Budgeting is about answering the question ‘How much money do I need today to pay for things tomorrow?’ This is fundamental to what pensions actuaries call a ‘valuation’. In many ways, it is merely this confusion of terminology that has led to so much debate.

If we are to budget for something on a best-estimate basis, then we arrive back at the position Wilbrink and Beenen dislike, where different investment strategies suggest that less money is needed. There are two key points they make. First, that this is not appropriate when monitoring progress, and second, that this is extremely risky.

Dealing with the first, I’d like to return to the football analogy they used to dismiss the idea of allowing for expectations. They gave the example of a football team fooling themselves that it was OK to be a goal down, as they expected to score three goals. If you are the manager of a football team and expect to win a game but then go a goal down in the first 10 minutes, what is your reaction? I would suggest the reaction is that there is no need to panic, as there is plenty of time left to turn things around. The manager would be unlikely to change his tactics. He certainly wouldn’t give in and accept that 1-0 was the result.

If it got to half-time and it was still 1-0, then the manager might be a little bit more anxious and change things around a bit. Once it got to the last 10 minutes, the super sub would be on, and all-out attack might be on the cards. The manager of the team monitors the game against his expectations of what the team might achieve. Monitoring is, therefore, more appropriate allowing for expectations than without it. Without the expectations, the manager might make bad decisions early in the game.
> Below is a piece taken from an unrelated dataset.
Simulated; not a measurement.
{"formula": "La2MnSbO7", "space_group": "Imma", "property": "phonon spectrum", "method": {"name": "harmonic phonons by finite displacements in r²SCAN+U", "program": "Our DFT code for the forces and phonopy 4.13 for the interpolation, with our own scripts for the force constants and sums", "known_error": "In our tests of r²SCAN, 11 of 136 crystals with a measured structure had an imaginary mode, and in 7 crystals whose lowest mode was at 20i to 73i cm⁻¹, VASP's lay within 9 cm⁻¹ of it."}, "notes": ["The force constants are from frozen waves at 5 distinct wavevectors, on a superlattice that is at least 14 Å across.", "The zone's boundary is listed only where a wave doubles the cell.", "The dispersion's lines are in the reciprocal axes of the conventional cell, and run from Γ up to the wave that doubles the primitive cell. A point with * is interpolated, which is least sure for the lowest branches, and can make a real mode imaginary. Without the LO–TO splitting, its longitudinal modes may be too low at ζ = 0, and any interpolated point is less sure.", "A negative frequency is an imaginary one.", "Wavevectors q are in the reciprocal axes of the conventional cell.", "The values leave out spin–orbit coupling.", "The remaining notes are on the crystal's structure and ground state.", "In our tests on oxides, the gap in r²SCAN with a U missed measured ones by 0.5 eV on average, and was about as often too wide as too narrow.", "r²SCAN+U can choose the wrong magnetic order, or give one to a crystal that really has none."], "caution": "Some of these results are doubtful; see the notes after them.", "structure": {"cell": {"a": 7.314, "b": 7.611, "c": 10.661}, "sites": [["La", "4a", 0, 0, 0], ["La", "4c", 0.25, 0.25, 0.25], ["Mn", "4d", 0.25, 0.25, 0.75], ["Sb", "4b", 0, 0, 0.5], ["O", "4e", 0, 0.25, 0.1223], ["O", "4e", 0, 0.25, 0.4304], ["O", "4e", 0, 0.25, 0.822], ["O", "16j", 0.1986, 0.0387, 0.6237]], "relaxed_in": "r²SCAN+U (U = 1.7 eV on Mn)", "starting_structure": "a guess, made by putting other elements into another crystal's structure, and relaxing or resizing it with learned potentials"}, "values": {"has_imaginary_modes": true, "most_imaginary_frequency_cm-1": -159, "most_imaginary_at": "q = (0, 0, 1)", "highest_frequency_cm-1": 709, "optical_frequencies_at_gamma_cm-1": [-36, 23, 65, 75, 89, 102, 106, 114, 125, 137, 150, 154, 155, 189, 189, 191, 208, 213, 225, 226, 231, 235, 261, 274, 275, 275, 279, 285, 286, 290, 291, 303, 314, 321, 341, 366, 368, 371, 373, 383, 395, 395, 398, 399, 404, 412, 420, 444, 454, 471, 480, 491, 531, 536, 536, 567, 578, 596, 616, 622, 648, 670, 700], "frequencies_at_zone_boundary_cm-1": {"q = (0, 0, 1)": [-159, 43, 82, 88, 96, 98, 99, 119, 124, 132, 141, 142, 147, 171, 177, 179, 183, 184, 193, 214, 215, 217, 231, 239, 240, 240, 243, 250, 255, 271, 276, 284, 291, 314, 322, 323, 324, 343, 345, 364, 370, 376, 389, 399, 403, 405, 408, 409, 411, 448, 463, 493, 512, 512, 524, 532, 534, 535, 536, 557, 574, 639, 654, 656, 657, 709], "q = (0, 1/2, 1/2)": [-64, 50, 69, 72, 84, 85, 91, 103, 108, 110, 137, 143, 150, 158, 166, 172, 176, 183, 186, 196, 213, 214, 231, 237, 241, 254, 254, 255, 272, 274, 283, 291, 295, 302, 322, 341, 354, 359, 363, 365, 368, 377, 386, 386, 402, 402, 403, 408, 425, 448, 452, 462, 503, 519, 522, 526, 527, 547, 554, 561, 615, 617, 618, 635, 696, 701], "q = (1/2, 0, 1/2)": [-31, 15, 71, 73, 82, 93, 105, 115, 131, 133, 146, 147, 154, 155, 163, 178, 180, 193, 198, 204, 208, 209, 223, 223, 242, 245, 253, 260, 261, 264, 280, 294, 294, 310, 313, 315, 332, 346, 361, 367, 379, 379, 386, 386, 395, 398, 399, 414, 427, 431, 472, 488, 492, 513, 518, 523, 529, 535, 562, 583, 594, 608, 645, 665, 670, 704], "q = (1/2, 1/2, 0)": [-14, -14, 65, 65, 89, 89, 113, 113, 126, 126, 139, 139, 145, 145, 178, 178, 187, 187, 200, 200, 211, 211, 223, 223, 228, 228, 248, 248, 269, 269, 294, 294, 309, 309, 322, 322, 354, 354, 362, 362, 373, 373, 384, 384, 399, 399, 404, 404, 429, 429, 488, 488, 499, 499, 523, 523, 536, 536, 565, 565, 611, 611, 636, 636, 698, 698]}, "dispersion_cm-1": {"(ζ, 0, 0)": {"ζ = 0": [-36, 0, 0, 0, 23, 65, 75, 89, 102, 106, 114, 125, 137, 150, 154, 155, 189, 189, 191, 208, 213, 225, 226, 231, 235, 261, 274, 275, 275, 279, 285, 286, 290, 291, 303, 314, 321, 341, 366, 368, 371, 373, 383, 395, 395, 398, 399, 404, 412, 420, 444, 454, 471, 480, 491, 531, 536, 536, 567, 578, 596, 616, 622, 648, 670, 700], "ζ = 1/2*": [-116, 24, 73, 75, 80, 96, 97, 124, 134, 137, 138, 142, 149, 150, 164, 185, 189, 191, 208, 209, 209, 219, 220, 235, 238, 238, 251, 255, 262, 262, 283, 287, 302, 314, 314, 317, 331, 332, 362, 368, 377, 386, 389, 389, 390, 395, 405, 412, 428, 431, 477, 486, 499, 508, 511, 525, 527, 532, 555, 571, 607, 635, 642, 644, 676, 706], "ζ = 1": [-159, 43, 82, 88, 96, 98, 99, 119, 124, 132, 141, 142, 147, 171, 177, 179, 183, 184, 193, 214, 215, 217, 231, 239, 240, 240, 243, 250, 255, 271, 276, 284, 291, 314, 322, 323, 324, 343, 345, 364, 370, 376, 389, 399, 403, 405, 408, 409, 411, 448, 463, 493, 512, 512, 524, 532, 534, 535, 536, 557, 574, 639, 654, 656, 657, 709]}, "(0, ζ, 0)": {"ζ = 0": [-36, 0, 0, 0, 23, 65, 75, 89, 102, 106, 114, 125, 137, 150, 154, 155, 189, 189, 191, 208, 213, 225, 226, 231, 235, 261, 274, 275, 275, 279, 285, 286, 290, 291, 303, 314, 321, 341, 366, 368, 371, 373, 383, 395, 395, 398, 399, 404, 412, 420, 444, 454, 471, 480, 491, 531, 536, 536, 567, 578, 596, 616, 622, 648, 670, 700], "ζ = 1/2*": [-71, 1, 71, 77, 79, 80, 85, 107, 117, 125, 134, 139, 140, 157, 176, 177, 178, 179, 180, 187, 209, 229, 231, 234, 246, 248, 252, 258, 268, 285, 285, 287, 288, 304, 326, 330, 358, 360, 363, 363, 370, 388, 389, 392, 394, 394, 404, 408, 422, 447, 456, 468, 478, 500, 530, 530, 536, 548, 562, 582, 586, 603, 633, 643, 699, 701], "ζ = 1": [-159, 43, 82, 88, 96, 98, 99, 119, 124, 132, 141, 142, 147, 171, 177, 179, 183, 184, 193, 214, 215, 217, 231, 239, 240, 240, 243, 250, 255, 271, 276, 284, 291, 314, 322, 323, 324, 343, 345, 364, 370, 376, 389, 399, 403, 405, 408, 409, 411, 448, 463, 493, 512, 512, 524, 532, 534, 535, 536, 557, 574, 639, 654, 656, 657, 709]}, "(0, 0, ζ)": {"ζ = 0": [-36, 0, 0, 0, 23, 65, 75, 89, 102, 106, 114, 125, 137, 150, 154, 155, 189, 189, 191, 208, 213, 225, 226, 231, 235, 261, 274, 275, 275, 279, 285, 286, 290, 291, 303, 314, 321, 341, 366, 368, 371, 373, 383, 395, 395, 398, 399, 404, 412, 420, 444, 454, 471, 480, 491, 531, 536, 536, 567, 578, 596, 616, 622, 648, 670, 700], "ζ = 1/2*": [-84, 38, 54, 75, 82, 85, 93, 99, 113, 132, 135, 147, 147, 154, 162, 165, 171, 183, 197, 199, 207, 221, 227, 229, 233, 259, 264, 266, 268, 272, 274, 295, 298, 304, 308, 309, 312, 355, 357, 363, 367, 384, 387, 394, 398, 399, 408, 413, 426, 436, 456, 458, 482, 488, 500, 526, 532, 545, 557, 579, 602, 605, 643, 643, 666, 704], "ζ = 1": [-159, 43, 82, 88, 96, 98, 99, 119, 124, 132, 141, 142, 147, 171, 177, 179, 183, 184, 193, 214, 215, 217, 231, 239, 240, 240, 243, 250, 255, 271, 276, 284, 291, 314, 322, 323, 324, 343, 345, 364, 370, 376, 389, 399, 403, 405, 408, 409, 411, 448, 463, 493, 512, 512, 524, 532, 534, 535, 536, 557, 574, 639, 654, 656, 657, 709]}}, "density_of_states": {"bin_width_cm-1": 40, "percent_of_modes": [1, 4, 7, 8, 8, 9, 8, 7, 6, 11, 6, 3, 5, 6, 3, 3, 2, 2], "percent_imaginary": 1.3}, "mean_frequency_cm-1": null, "zero_point_energy_meV_per_atom": null, "vibrational_entropy_J_per_K_mol_atoms": null, "isochoric_heat_capacity_J_per_K_mol_atoms": null}, "ground_state": {"method": "r²SCAN+U", "program": "our DFT code", "energy_above_hull_meV_per_atom": 28, "magnetic_order": "ferromagnetic", "kind_of_order_is_decided_in_this_method": false}, "notes_on_the_results": {"notes": ["With so small a gap the electrons are smeared by 0.15 eV, as a metal's are, which can put some of them across it.", "The band gap in r²SCAN+U is too small for Born charges, so the LO–TO splitting is left out near Γ, and the top of each band of modes may be too low. So may the highest frequency, and any gap between the bands may be too wide or not be real.", "There are imaginary modes at 5 of the 5 wavevectors that were calculated. The lowest calculated mode is 159i cm⁻¹ at the zone-boundary point q = (0, 0, 1). It has 68% of its kinetic energy on O and 30% on Sb. O moves furthest. So the crystal would distort at 0 K, unless zero-point motion prevents it. Heat can make such a structure stable, which harmonic phonons can't show.", "The sums over the modes don't count as values, since they need every mode to be real. With every imaginary mode, which is 1.3% of all, taken as a real one of the same size, the sums over the zone give a mean frequency of 322 cm⁻¹, a zero-point energy of 59.9 meV per atom, and at 298 K an entropy of 21.5 and a heat capacity of 19.9 J/(K·mol of atoms).", "The forces are those of its calculated ferromagnetic order at 0 K.", "The remaining notes are on the crystal's structure and ground state.", "The magnetic order is undecided, since the lowest states are too close to rank with confidence.", "The gap depends on the order: in r²SCAN+U and on the same k-points, another state, with opposed spins and no net moment, has a gap that is 0.33 eV wider."]}, "run_times": {"this_property": ["Our DFT code, r²SCAN+U single point, 94 runs (spin-polarised): from 21 s (22 atoms, 128 k-points) to 2.8 min (44 atoms, 64 k-points) on 16 vCPUs (AMD EPYC), summing to 2.6 h.", "phonopy, phonon spectrum and thermal properties from given force constants (22 atoms): 3 s on 4 vCPUs (AMD EPYC).", "phonopy, phonon density of states from given force constants (22 atoms): 2 s on 4 vCPUs (AMD EPYC).", "phonopy, phonon dispersion from given force constants (22 atoms): 2 s on 4 vCPUs (AMD EPYC).", "Together these used 41 vCPU-hours."]}}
"PBE0-D3(BJ)": 0.48}}, "barrier_eV": {"r²SCAN+rVV10": 2.59, "r²SCAN": 2.62, "rev-vdW-DF2": 2.41, "PBE0-D3(BJ)": 2.69}, "r²SCAN+rVV10": {"zero-point_energies_to_add_eV": {"before the top": 0.05, "top": 0.11, "products": 0.13}, "bare_film": {"M's_neighbours_Å": "O 1.45, O 1.55, O 1.57, O 1.58", "X's_neighbours_Å": "P 1.57, Si 1.62", "angles_at_X_from_M_degrees": [134], "distances_Å": {"M–X": 1.57}, "Bader_charges": {"M": 3.77, "X": -1.59}, "gap_at_Γ_eV": {"r²SCAN+rVV10": 5.77, "PBE0-D3(BJ)": 7.79}}, "before the top": {"distances_Å": {"M–X": 1.57, "M–Y": 4.94, "Y–H": 1.3, "X–H": 4.01}, "Bader_charges": {"M": 3.76, "X": -1.59, "Y": -0.37, "H": 0.37}, "Y's_neighbours_Å": "H 1.30", "gap_at_Γ_eV": {"r²SCAN+rVV10": 5.76, "PBE0-D3(BJ)": 7.8}}, "top": {"distances_Å": {"M–X": 2.23, "M–Y": 2.27, "Y–H": 2.05, "X–H": 0.98}, "Bader_charges": {"M": 3.33, "X": -1.42, "Y": -0.51, "H": 0.67}, "gap_at_Γ_eV": {"r²SCAN+rVV10": 3.98, "PBE0-D3(BJ)": 5.9}}, "products": {"distances_Å": {"M–X": 3.2, "M–Y": 1.97, "Y–H": 3.79, "X–H": 0.97}, "Bader_charges": {"M": 3.58, "X": -1.47, "Y": -0.62, "H": 0.67}, "Y's_neighbours_Å": "P 1.97", "gap_at_Γ_eV": {"r²SCAN+rVV10": 5.97, "PBE0-D3(BJ)": 7.91}}, "atoms_about_M_at_the_top_Å": "P(M) 0.00 0.00 0.00; O 0.27 -1.04 0.99; O -0.26 -0.24 -1.52; O 1.36 0.83 -0.18; O(X) -0.61 2.14 0.22; Cl(Y) -2.24 0.07 0.37; H(H) -1.58 2.00 0.22; Si -1.24 -1.22 -2.40; Si 0.04 3.25 1.25; O 0.04 2.57 2.74; O 1.51 3.58 0.72; O -0.90 4.54 1.17", "rates": {"25 °C": {"log10_prefactor_per_s": 10.9, "log10_rate_once_there_per_s": -32.8, "log10_rate_at_1_bar_per_s": -33.2, "its_range_over_the_methods": [-37.9, -30.8], "free_energy_of_reaction_eV": 0.99}, "400 °C": {"log10_prefactor_per_s": 11.4, "log10_rate_once_there_per_s": -8.0, "log10_rate_at_1_bar_per_s": -11.8, "its_range_over_the_methods": [-14.0, -10.8], "free_energy_of_reaction_eV": 1.54}, "900 °C": {"log10_prefactor_per_s": 11.5, "log10_rate_once_there_per_s": 0.4, "log10_rate_at_1_bar_per_s": -4.4, "its_range_over_the_methods": [-5.7, -3.9], "free_energy_of_reaction_eV": 2.24}}}}, {"cell": 1, "atoms_M_and_X": [34, 98], "chosen_for": "low products", "outcome": "The path has one saddle. With the rest of the film held, the reacting atoms have no unstable vibration at the top, so their softest stands in for it, and any rate is rougher.", "over_the_free_gas_and_the_bare_film_eV": {"before the top": {"r²SCAN+rVV10": -0.18, "r²SCAN": 0.13, "rev-vdW-DF2": -0.05, "PBE0-D3(BJ)": -0.08}, "top": {"r²SCAN+rVV10": 2.56, "r²SCAN": 2.87, "rev-vdW-DF2": 2.42, "PBE0-D3(BJ)": 2.75}, "products": {"r²SCAN+rVV10": -0.23, "r²SCAN": 0.04, "rev-vdW-DF2": -0.25, "PBE0-D3(BJ)": -0.19}}, "barrier_eV": {"r²SCAN+rVV10": 2.73, "r²SCAN": 2.74, "rev-vdW-DF2": 2.47, "PBE0-D3(BJ)": 2.83}, "r²SCAN+rVV10": {"zero-point_energies_to_add_eV": {"before the top": 0.06, "top": 0.07, "products": 0.14}, "bare_film": {"M's_neighbours_Å": "O 1.45, O 1.55, O 1.57, O 1.58", "X's_neighbours_Å": "P 1.58, Si 1.64", "angles_at_X_from_M_degrees": [143], "distances_Å": {"M–X": 1.58}, "Bader_charges": {"M": 3.77, "X": -1.61}, "gap_at_Γ_eV": {"r²SCAN+rVV10": 5.77, "PBE0-D3(BJ)": 7.79}}, "before the top": {"distances_Å": {"M–X": 1.56, "M–Y": 3.63, "Y–H": 1.36, "X–H": 3.58}, "Bader_charges": {"M": 3.79, "X": -1.6, "Y": -0.53, "H": 0.48}, "Y's_neighbours_Å": "H 1.36", "gap_at_Γ_eV": {"r²SCAN+rVV10": 5.08, "PBE0-D3(BJ)": 6.9}}, "top": {"distances_Å": {"M–X": 2.05, "M–Y": 2.58, "Y–H": 1.78, "X–H": 1.04}, "Bader_charges": {"M": 3.41, "X": -1.44, "Y": -0.58, "H": 0.63}, "gap_at_Γ_eV": {"r²SCAN+rVV10": 3.68, "PBE0-D3(BJ)": 5.48}}, "products": {"distances_Å": {"M–X": 3.55, "M–Y": 2.01, "Y–H": 4.07, "X–H": 0.98}, "Bader_charges": {"M": 3.56, "X": -1.48, "Y": -0.61, "H": 0.68}, "Y's_neighbours_Å": "P 2.01", "gap_at_Γ_eV": {"r²SCAN+rVV10": 5.82, "PBE0-D3(BJ)": 7.77}}, "atoms_about_M_at_the_top_Å": "P(M) 0.00 0.00 0.00; O -1.14 0.00 0.90; O -0.07 -0.55 -1.43; O 0.41 1.50 -0.23; O(X) 2.02 -0.26 0.21; H(H) 1.87 -1.18 0.67; Cl(Y) 0.54 -2.32 0.98; Si 0.78 2.62 0.91; Si 3.56 -0.15 -0.48; O 3.72 -1.21 -1.68; O 3.93 1.29 -1.08; O 4.51 -0.54 0.74; O 3.43 -3.30 -0.22", "rates": {"25 °C": {"log10_prefactor_per_s": 12.3, "log10_rate_once_there_per_s": -33.8, "log10_rate_at_1_bar_per_s": -39.1, "its_range_over_the_methods": [-44.3, -36.8], "free_energy_of_reaction_eV": 0.34}, "400 °C": {"log10_prefactor_per_s": 12.6, "log10_rate_once_there_per_s": -7.9, "log10_rate_at_1_bar_per_s": -14.5, "its_range_over_the_methods": [-16.8, -13.4], "free_energy_of_reaction_eV": 0.91}, "900 °C": {"log10_prefactor_per_s": 12.7, "log10_rate_once_there_per_s": 0.9, "log10_rate_at_1_bar_per_s": -6.0, "its_range_over_the_methods": [-7.3, -5.4], "free_energy_of_reaction_eV": 1.64}}}}, {"cell": 2, "atoms_M_and_X": [34, 103], "chosen_for": "being typical", "outcome": "The path has 2 saddles. With the rest of the film held, the reacting atoms have no unstable vibration at the top, so their softest stands in for it, and any rate is rougher.", "over_the_free_gas_and_the_bare_film_eV": {"before the top": {"r²SCAN+rVV10": -0.48, "r²SCAN": -0.22, "rev-vdW-DF2": -0.43, "PBE0-D3(BJ)": -0.45}, "top": {"r²SCAN+rVV10": 2.24, "r²SCAN": 2.54, "rev-vdW-DF2": 2.1, "PBE0-D3(BJ)": 2.27}, "products": {"r²SCAN+rVV10": 0.54, "r²SCAN": 0.82, "rev-vdW-DF2": 0.59, "PBE0-D3(BJ)": 0.6}}, "barrier_eV": {"r²SCAN+rVV10": 2.72, "r²SCAN": 2.76, "rev-vdW-DF2": 2.53, "PBE0-D3(BJ)": 2.72}, "r²SCAN+rVV10": {"zero-point_energies_to_add_eV":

The second point they make relates to the risk or variance of outcomes not being allowed for. They use an expected equity return over 200 years to demonstrate this. All they are really showing, though, is the power of compound interest. A similar picture could be shown with bond yields and large changes in interest rates. This is a completely unrealistic variance to allow for, though, as it effectively assumes that no monitoring or adjustments would be made throughout the entire 200-year period.

It is also suggested that interest rate risks can be hedged. This is true and, with legislation where it is, certainly worthy of consideration. However, if you are investing in other assets, all you are really hedging against is the way we choose to ‘value’ the liabilities.

Finally, this second point brings me to a third possible approach in considering the health of a pension fund – ‘reserving’. Reserving is merely budgeting with prudence. It is the backbone of how insurance companies operate. When Wilbrink and Beenen talk about a member’s expectations of benefits being risk free, it is reserving, rather than valuing, that makes sense. A large reserve would provide such certainty, whereas a small one wouldn’t. In this scenario, bond yields could be used as part of the measure. This is a choice, though, rather than a necessity and is certainly not the only answer. The level of any such reserve is open for substantial debate – the larger it is, the more certainty it provides. However, the larger it is, the less efficient the provision of benefits becomes.

The solution to this protection vs efficiency equation comes in the form of insurance, but that is a topic for another day.

I hope I have shown why risk-free is not always the answer and why pension benefits should not be confused with bonds. Ultimately, the decision on how schemes are funded is a political one. If good, efficient occupational pension schemes that share risks are to thrive, then the answer should lie at the budgeting end of the spectrum. I therefore hope politicians will take note and regulate pensions in a way that provides the best outcomes for all of us.